START Text for analysis

Art on your Sleeve


The cover of Roxy Music’s fourth album Country Life features two scantily clad models posing awkwardly before bright lights in front of a mass of shapeless foliage. One covers her breasts with her hands; the other holds a hand over her crotch. Apart from the band name, there is no other type on the cover. In the US, the album was sold in green shrink-wrap. Elsewhere, to protect potential buyers from the ‘shocking’ nature of the poses, the women were removed altogether, leaving just the foliage.

Incredibly, The Word magazine have recently declared this unremarkable album cover the ‘best ever’. In my opinion, it is not even the best Roxy Music cover. The Roxy Music ethos was never better packaged than by the cover of their self-titled debut – model Kari-Ann Moller in a portrait that recalled Playboy centerfolds of the 50s. The cover was a perfect wrapping for the band’s music – a future-retro blend of 50s rock and space age sounds.

The Word magazine’s other nominations for ‘best sleeve ever’ are less contentious, and include Joy Division’s Unknown Pleasures (one of my own favourites), Bjork’s Post and the cover of Lost Horizons by Lemon Jelly.

I don’t think I’ve ever bought a book or magazine proclaiming to feature the ‘best ever album covers’ without feeling disappointed. There are always important sleeves missing, or more often, inclusions that inspire ridicule rather than admiration. One volume recently released by a prestigious European publisher of art books manages to skip the post-punk period (in fact, most of the 80s) altogether, jumping from David Bowie and Led Zeppelin to Nirvana and Primal Scream – no Peter Saville, Neville Brody, Vaughan Oliver or Martyn Atkins.

Of course, it is much easier, and a lot more fun, finding bad album covers. The Zonicweb site features a Museum of Bad Album Covers where you can actually vote for your ‘favourite’ bad cover. Current stinkers include albums by Queen, Van Halen, Millie Jackson and the Scorpions, as well as this rather grotesque curio.

However, the best place on the net to view awful sleeve art is BizarreRecords.com. The covers are grouped in categories such as ‘Nice Ladies’, ‘Men of Faith’, ‘Dorks’ and ‘Sounds in Space’. You won’t find Roxy Music, Joy Division or Bjork here, but you’ll find albums by such memorable artists as The Singing Curry Family, The Ministers Quarter and site favourite Joyce.

END Text for analysis

* What is being asked
According to the article about album covers, which model appears on the cover of Roxy Music's self-titled debut?

START Record extracts

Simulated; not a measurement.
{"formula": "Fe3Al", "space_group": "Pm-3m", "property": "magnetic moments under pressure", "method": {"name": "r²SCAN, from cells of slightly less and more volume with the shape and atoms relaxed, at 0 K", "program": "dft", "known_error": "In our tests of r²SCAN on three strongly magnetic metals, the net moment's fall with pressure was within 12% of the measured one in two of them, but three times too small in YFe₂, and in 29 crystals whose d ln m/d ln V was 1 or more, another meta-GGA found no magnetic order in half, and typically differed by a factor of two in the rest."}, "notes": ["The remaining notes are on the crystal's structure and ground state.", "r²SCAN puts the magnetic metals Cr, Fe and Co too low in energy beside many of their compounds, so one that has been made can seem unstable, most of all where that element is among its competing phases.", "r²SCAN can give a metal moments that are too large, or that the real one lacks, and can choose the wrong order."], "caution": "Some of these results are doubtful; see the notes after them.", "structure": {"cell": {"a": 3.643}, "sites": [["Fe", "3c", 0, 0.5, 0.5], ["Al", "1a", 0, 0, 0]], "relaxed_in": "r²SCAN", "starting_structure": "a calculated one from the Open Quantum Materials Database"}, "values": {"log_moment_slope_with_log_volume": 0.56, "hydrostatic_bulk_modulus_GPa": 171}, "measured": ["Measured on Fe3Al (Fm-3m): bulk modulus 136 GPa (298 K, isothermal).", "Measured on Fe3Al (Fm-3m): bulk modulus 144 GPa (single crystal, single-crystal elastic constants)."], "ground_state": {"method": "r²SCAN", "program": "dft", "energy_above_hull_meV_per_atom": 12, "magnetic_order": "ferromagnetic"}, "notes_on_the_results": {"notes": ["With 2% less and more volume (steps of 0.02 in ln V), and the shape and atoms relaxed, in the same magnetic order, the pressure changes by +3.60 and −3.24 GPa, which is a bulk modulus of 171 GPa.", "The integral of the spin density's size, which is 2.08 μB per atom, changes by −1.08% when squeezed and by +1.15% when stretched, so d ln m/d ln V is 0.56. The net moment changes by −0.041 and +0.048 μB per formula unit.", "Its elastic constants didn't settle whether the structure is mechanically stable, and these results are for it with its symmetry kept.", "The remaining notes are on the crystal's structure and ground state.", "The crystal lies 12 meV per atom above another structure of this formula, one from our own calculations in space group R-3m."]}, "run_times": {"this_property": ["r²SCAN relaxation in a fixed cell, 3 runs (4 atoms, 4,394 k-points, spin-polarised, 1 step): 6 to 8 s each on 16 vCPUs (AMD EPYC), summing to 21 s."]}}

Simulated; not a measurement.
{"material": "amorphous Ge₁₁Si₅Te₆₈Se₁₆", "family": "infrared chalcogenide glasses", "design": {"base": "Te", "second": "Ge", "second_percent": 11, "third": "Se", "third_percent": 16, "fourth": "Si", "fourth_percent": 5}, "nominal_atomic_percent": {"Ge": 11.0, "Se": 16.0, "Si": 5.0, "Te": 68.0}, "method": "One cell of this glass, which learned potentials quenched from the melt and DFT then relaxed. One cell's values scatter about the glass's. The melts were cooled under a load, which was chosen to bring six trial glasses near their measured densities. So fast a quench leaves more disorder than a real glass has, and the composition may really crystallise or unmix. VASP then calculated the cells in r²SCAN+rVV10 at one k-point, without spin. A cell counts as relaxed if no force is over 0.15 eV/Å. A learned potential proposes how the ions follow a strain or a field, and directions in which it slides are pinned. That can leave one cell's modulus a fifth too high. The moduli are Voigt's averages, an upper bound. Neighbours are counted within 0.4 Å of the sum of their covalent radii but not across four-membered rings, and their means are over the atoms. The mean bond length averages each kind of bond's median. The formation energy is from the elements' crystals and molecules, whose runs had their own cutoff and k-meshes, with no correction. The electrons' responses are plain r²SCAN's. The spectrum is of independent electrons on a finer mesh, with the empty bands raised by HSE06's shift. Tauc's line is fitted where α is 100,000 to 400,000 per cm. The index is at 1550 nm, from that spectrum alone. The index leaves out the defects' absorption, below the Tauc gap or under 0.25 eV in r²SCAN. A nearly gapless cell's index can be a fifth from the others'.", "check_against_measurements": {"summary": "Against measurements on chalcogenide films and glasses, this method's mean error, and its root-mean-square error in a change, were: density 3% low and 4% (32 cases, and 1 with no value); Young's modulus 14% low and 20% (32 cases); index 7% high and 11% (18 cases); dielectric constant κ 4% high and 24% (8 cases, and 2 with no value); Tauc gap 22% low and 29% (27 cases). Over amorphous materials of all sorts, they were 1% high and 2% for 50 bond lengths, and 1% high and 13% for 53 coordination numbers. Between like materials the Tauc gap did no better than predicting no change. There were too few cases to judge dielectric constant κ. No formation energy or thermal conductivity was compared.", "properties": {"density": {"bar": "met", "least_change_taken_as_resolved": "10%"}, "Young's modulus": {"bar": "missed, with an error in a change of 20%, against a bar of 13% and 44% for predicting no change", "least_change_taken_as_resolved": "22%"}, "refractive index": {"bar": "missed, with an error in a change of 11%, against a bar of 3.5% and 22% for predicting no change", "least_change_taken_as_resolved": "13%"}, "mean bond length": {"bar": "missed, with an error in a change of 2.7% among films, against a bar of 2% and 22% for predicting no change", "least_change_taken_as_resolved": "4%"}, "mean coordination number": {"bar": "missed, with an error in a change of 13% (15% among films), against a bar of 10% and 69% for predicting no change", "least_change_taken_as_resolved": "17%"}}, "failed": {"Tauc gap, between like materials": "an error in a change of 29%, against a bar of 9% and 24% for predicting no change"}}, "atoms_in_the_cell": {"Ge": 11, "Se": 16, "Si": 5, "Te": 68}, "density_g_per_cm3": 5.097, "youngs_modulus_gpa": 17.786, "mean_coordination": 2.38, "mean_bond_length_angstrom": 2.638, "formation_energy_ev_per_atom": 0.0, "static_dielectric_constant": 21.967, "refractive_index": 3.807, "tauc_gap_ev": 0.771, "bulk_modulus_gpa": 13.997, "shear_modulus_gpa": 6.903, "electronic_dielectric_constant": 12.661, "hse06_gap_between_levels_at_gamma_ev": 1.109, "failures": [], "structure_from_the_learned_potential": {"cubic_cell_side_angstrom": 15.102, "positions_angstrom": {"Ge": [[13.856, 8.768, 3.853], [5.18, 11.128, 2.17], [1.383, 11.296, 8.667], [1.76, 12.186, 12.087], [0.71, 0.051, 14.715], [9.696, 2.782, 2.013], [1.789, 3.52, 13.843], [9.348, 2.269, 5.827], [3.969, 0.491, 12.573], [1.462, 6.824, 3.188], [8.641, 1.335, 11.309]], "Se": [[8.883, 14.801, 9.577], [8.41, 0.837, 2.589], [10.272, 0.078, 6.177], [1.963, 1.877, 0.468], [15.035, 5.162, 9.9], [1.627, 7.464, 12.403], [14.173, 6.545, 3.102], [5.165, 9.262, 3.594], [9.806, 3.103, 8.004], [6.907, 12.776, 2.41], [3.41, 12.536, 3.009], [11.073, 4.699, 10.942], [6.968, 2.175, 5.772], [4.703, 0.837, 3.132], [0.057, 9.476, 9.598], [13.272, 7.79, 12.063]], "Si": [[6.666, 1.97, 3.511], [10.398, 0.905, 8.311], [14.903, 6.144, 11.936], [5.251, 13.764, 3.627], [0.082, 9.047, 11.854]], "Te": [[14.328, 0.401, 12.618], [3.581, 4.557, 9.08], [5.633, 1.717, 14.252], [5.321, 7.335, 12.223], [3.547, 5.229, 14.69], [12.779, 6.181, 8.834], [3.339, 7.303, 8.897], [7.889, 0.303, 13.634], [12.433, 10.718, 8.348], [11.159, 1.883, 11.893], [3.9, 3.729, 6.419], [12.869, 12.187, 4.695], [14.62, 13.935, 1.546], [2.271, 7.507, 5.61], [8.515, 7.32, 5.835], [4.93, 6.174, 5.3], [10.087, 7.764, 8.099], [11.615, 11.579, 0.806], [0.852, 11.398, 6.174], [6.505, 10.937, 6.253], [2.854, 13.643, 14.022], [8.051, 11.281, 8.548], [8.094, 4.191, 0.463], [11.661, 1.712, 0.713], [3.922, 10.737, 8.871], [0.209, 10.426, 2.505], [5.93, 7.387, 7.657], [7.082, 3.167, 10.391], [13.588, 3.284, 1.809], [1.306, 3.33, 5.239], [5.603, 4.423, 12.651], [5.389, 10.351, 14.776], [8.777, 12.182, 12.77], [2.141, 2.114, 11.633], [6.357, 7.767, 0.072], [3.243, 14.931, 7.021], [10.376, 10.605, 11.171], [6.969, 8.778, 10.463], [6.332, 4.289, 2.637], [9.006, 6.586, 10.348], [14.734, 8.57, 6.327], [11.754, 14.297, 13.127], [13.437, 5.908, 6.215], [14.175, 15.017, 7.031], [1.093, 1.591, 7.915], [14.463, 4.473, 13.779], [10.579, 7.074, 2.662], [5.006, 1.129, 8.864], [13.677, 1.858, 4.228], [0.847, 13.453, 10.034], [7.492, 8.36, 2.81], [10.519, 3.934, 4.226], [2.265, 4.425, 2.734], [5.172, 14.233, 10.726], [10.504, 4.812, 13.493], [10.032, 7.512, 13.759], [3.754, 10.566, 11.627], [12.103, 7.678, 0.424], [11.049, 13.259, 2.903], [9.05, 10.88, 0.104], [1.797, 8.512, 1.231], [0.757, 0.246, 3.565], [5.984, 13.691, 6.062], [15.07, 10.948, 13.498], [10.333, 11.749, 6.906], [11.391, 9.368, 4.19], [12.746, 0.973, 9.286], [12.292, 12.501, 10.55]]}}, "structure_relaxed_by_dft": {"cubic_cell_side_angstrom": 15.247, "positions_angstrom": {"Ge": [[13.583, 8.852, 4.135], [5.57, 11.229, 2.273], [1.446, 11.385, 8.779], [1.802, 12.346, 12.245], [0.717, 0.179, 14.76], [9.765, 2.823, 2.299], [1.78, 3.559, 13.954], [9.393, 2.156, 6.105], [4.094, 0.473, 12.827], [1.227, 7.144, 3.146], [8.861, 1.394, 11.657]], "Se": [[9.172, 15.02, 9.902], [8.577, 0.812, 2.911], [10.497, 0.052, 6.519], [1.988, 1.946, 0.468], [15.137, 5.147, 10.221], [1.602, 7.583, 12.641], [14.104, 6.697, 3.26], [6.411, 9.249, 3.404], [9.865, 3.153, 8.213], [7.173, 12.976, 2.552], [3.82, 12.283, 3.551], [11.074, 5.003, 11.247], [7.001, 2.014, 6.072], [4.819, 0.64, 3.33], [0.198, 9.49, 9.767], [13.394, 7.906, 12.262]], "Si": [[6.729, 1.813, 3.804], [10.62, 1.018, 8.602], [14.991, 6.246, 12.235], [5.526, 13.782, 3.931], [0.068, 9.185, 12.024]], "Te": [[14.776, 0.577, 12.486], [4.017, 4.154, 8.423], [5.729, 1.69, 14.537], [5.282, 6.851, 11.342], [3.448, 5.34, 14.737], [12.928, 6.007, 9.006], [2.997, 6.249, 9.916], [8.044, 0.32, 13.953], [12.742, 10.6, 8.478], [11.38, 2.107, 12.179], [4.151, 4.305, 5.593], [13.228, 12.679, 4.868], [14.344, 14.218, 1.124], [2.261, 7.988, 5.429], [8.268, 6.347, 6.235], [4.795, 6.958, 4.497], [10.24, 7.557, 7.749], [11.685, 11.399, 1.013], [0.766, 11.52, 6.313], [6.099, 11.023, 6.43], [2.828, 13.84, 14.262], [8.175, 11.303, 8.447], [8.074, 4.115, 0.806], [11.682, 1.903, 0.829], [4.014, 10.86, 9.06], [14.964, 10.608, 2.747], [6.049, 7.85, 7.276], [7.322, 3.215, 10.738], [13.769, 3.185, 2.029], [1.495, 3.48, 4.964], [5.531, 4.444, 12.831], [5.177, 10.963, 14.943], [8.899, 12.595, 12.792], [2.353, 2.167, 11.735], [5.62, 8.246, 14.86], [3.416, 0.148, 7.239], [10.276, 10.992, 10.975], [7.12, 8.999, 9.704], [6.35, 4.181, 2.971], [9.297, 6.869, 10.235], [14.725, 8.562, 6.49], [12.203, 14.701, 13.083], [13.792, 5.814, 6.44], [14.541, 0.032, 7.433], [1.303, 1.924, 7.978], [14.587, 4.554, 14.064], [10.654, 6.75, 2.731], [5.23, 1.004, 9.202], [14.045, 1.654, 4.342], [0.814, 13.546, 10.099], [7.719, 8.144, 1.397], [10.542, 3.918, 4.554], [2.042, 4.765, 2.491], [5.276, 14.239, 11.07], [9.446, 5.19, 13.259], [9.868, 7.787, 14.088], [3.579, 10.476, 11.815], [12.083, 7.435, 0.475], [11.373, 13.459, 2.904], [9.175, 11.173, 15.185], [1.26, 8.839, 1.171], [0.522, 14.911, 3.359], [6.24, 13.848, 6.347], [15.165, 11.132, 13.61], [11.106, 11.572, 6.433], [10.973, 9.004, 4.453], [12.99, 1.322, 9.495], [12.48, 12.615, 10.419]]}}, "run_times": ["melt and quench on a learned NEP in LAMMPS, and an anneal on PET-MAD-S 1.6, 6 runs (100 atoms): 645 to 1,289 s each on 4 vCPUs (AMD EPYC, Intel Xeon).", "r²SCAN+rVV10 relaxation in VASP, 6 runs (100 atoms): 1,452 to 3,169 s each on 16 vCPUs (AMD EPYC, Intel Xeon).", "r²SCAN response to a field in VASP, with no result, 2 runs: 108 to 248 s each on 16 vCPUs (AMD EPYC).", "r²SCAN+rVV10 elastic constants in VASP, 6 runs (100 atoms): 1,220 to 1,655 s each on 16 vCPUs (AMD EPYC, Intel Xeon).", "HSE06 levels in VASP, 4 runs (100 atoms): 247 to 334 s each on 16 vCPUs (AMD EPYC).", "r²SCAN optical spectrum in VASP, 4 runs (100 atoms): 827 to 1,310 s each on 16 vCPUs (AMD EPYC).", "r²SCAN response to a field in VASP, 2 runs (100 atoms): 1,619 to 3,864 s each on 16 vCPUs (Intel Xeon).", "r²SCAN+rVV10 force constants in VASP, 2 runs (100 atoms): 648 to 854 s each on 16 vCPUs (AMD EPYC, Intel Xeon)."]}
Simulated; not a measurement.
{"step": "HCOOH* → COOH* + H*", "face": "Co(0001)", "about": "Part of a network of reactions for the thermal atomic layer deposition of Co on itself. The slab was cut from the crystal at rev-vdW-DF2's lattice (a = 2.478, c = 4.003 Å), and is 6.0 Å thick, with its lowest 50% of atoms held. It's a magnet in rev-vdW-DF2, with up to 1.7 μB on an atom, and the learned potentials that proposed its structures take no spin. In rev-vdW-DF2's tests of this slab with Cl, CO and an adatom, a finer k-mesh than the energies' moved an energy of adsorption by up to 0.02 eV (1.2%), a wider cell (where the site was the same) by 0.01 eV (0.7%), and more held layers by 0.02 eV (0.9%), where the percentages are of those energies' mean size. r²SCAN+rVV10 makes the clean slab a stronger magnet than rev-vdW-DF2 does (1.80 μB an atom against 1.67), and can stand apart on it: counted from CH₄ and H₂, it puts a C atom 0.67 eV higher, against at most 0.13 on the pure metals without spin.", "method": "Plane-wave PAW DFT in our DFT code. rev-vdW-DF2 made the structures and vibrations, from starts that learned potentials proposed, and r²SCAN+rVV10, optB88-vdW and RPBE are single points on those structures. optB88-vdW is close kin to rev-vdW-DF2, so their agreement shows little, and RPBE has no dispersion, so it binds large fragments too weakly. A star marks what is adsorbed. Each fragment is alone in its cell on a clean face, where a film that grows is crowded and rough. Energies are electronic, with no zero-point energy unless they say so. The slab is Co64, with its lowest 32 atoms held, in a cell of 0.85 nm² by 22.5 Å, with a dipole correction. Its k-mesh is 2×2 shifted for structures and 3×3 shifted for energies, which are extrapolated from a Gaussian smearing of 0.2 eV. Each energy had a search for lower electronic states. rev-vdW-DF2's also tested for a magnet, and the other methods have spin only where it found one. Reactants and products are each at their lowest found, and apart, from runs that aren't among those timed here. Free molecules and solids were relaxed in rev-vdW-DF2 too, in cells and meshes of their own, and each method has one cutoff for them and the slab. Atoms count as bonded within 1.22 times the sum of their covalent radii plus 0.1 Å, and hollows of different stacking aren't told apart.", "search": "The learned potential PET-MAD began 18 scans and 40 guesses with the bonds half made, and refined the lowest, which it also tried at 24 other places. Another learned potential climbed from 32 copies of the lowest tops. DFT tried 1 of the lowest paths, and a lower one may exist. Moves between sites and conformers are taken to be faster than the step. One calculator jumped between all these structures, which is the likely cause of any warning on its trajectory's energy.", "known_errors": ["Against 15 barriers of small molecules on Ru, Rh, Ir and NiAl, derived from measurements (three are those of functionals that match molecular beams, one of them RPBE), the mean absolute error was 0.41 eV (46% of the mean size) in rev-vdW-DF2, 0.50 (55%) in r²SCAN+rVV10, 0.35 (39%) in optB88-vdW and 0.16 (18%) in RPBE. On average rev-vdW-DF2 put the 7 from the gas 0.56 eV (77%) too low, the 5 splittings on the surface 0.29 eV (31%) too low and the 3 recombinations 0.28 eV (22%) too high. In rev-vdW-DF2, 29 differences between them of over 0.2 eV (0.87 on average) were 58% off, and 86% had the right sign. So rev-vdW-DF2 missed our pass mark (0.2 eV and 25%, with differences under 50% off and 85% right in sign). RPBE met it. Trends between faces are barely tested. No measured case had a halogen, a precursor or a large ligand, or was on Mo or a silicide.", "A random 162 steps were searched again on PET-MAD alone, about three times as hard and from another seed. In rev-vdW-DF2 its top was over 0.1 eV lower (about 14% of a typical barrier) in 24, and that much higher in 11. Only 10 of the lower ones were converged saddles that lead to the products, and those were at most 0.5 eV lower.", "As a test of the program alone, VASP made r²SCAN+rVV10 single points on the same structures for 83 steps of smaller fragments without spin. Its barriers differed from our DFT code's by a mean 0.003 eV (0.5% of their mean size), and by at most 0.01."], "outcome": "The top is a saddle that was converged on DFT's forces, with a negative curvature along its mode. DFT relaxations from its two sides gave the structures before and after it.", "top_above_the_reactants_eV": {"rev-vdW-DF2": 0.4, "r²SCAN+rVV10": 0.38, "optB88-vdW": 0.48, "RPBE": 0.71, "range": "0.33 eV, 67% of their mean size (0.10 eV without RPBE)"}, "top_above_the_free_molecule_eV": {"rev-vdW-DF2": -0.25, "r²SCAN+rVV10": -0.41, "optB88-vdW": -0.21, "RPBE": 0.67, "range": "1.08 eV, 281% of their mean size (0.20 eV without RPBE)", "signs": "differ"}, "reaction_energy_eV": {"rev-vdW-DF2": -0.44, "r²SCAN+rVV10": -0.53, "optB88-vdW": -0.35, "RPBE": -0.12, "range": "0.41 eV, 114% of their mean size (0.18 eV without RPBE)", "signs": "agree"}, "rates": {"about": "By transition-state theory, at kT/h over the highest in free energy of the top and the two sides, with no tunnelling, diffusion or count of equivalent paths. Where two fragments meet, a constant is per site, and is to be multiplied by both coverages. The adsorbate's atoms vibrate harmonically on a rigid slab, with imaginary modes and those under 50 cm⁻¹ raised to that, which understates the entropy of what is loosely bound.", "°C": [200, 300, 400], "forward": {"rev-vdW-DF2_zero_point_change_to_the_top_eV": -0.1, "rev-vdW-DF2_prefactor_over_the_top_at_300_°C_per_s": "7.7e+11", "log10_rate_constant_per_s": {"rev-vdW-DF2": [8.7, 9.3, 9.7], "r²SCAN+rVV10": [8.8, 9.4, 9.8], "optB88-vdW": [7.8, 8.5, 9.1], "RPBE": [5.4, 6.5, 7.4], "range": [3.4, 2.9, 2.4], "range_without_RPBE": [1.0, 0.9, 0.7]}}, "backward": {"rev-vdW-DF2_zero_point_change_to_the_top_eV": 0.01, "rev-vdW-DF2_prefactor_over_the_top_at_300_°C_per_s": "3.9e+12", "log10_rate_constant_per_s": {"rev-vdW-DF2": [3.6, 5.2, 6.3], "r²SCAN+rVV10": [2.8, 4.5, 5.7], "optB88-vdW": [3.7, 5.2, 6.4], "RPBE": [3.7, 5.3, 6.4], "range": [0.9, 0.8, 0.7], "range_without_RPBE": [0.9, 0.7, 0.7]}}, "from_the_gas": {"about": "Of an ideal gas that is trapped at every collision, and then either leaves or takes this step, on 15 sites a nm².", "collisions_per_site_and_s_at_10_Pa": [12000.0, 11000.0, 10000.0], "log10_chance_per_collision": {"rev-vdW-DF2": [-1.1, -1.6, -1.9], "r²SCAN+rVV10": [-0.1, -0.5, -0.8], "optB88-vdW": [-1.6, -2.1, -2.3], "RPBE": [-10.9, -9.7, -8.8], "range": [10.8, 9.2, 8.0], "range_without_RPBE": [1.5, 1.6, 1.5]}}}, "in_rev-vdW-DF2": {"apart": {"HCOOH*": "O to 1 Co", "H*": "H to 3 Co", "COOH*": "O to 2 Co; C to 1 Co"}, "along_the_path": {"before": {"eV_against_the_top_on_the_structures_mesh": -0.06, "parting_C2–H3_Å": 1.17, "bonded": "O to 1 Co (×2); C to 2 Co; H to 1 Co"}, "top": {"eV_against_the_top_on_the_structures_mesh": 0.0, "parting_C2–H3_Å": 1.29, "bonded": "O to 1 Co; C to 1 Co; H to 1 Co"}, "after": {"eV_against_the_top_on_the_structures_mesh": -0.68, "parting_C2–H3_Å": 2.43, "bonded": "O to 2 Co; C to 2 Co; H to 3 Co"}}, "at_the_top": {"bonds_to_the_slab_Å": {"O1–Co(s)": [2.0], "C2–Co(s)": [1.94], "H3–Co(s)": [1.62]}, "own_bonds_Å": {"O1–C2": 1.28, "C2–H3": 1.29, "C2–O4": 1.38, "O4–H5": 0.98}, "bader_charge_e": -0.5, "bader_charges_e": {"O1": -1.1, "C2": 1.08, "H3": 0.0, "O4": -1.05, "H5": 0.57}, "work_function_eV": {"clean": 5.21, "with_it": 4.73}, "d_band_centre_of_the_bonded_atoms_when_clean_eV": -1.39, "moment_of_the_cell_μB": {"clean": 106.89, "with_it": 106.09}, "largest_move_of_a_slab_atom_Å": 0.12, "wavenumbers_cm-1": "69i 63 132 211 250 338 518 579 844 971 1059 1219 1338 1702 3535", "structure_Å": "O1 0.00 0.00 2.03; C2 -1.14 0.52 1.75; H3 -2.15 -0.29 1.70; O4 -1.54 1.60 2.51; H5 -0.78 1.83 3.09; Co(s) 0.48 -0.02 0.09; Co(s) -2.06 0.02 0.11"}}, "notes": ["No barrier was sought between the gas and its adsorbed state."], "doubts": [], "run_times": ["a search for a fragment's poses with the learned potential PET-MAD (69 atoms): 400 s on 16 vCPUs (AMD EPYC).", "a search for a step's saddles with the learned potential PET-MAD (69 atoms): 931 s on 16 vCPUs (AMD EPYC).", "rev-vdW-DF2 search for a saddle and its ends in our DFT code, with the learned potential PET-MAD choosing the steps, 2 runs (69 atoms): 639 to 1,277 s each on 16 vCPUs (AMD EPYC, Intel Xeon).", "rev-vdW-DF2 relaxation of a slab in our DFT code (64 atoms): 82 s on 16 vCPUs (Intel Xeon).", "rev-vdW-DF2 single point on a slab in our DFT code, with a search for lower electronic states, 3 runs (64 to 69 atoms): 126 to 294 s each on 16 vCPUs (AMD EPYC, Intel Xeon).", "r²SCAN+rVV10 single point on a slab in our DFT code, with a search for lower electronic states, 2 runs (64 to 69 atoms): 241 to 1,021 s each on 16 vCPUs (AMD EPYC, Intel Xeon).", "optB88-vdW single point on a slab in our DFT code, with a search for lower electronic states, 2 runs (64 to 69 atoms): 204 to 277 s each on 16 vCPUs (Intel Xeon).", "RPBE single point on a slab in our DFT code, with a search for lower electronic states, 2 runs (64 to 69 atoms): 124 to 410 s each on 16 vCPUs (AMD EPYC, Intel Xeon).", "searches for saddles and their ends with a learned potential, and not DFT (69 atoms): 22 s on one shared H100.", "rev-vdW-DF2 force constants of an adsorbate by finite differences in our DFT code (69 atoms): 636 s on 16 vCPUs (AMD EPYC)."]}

END Record extracts

* Completed task
Kari-Ann Moller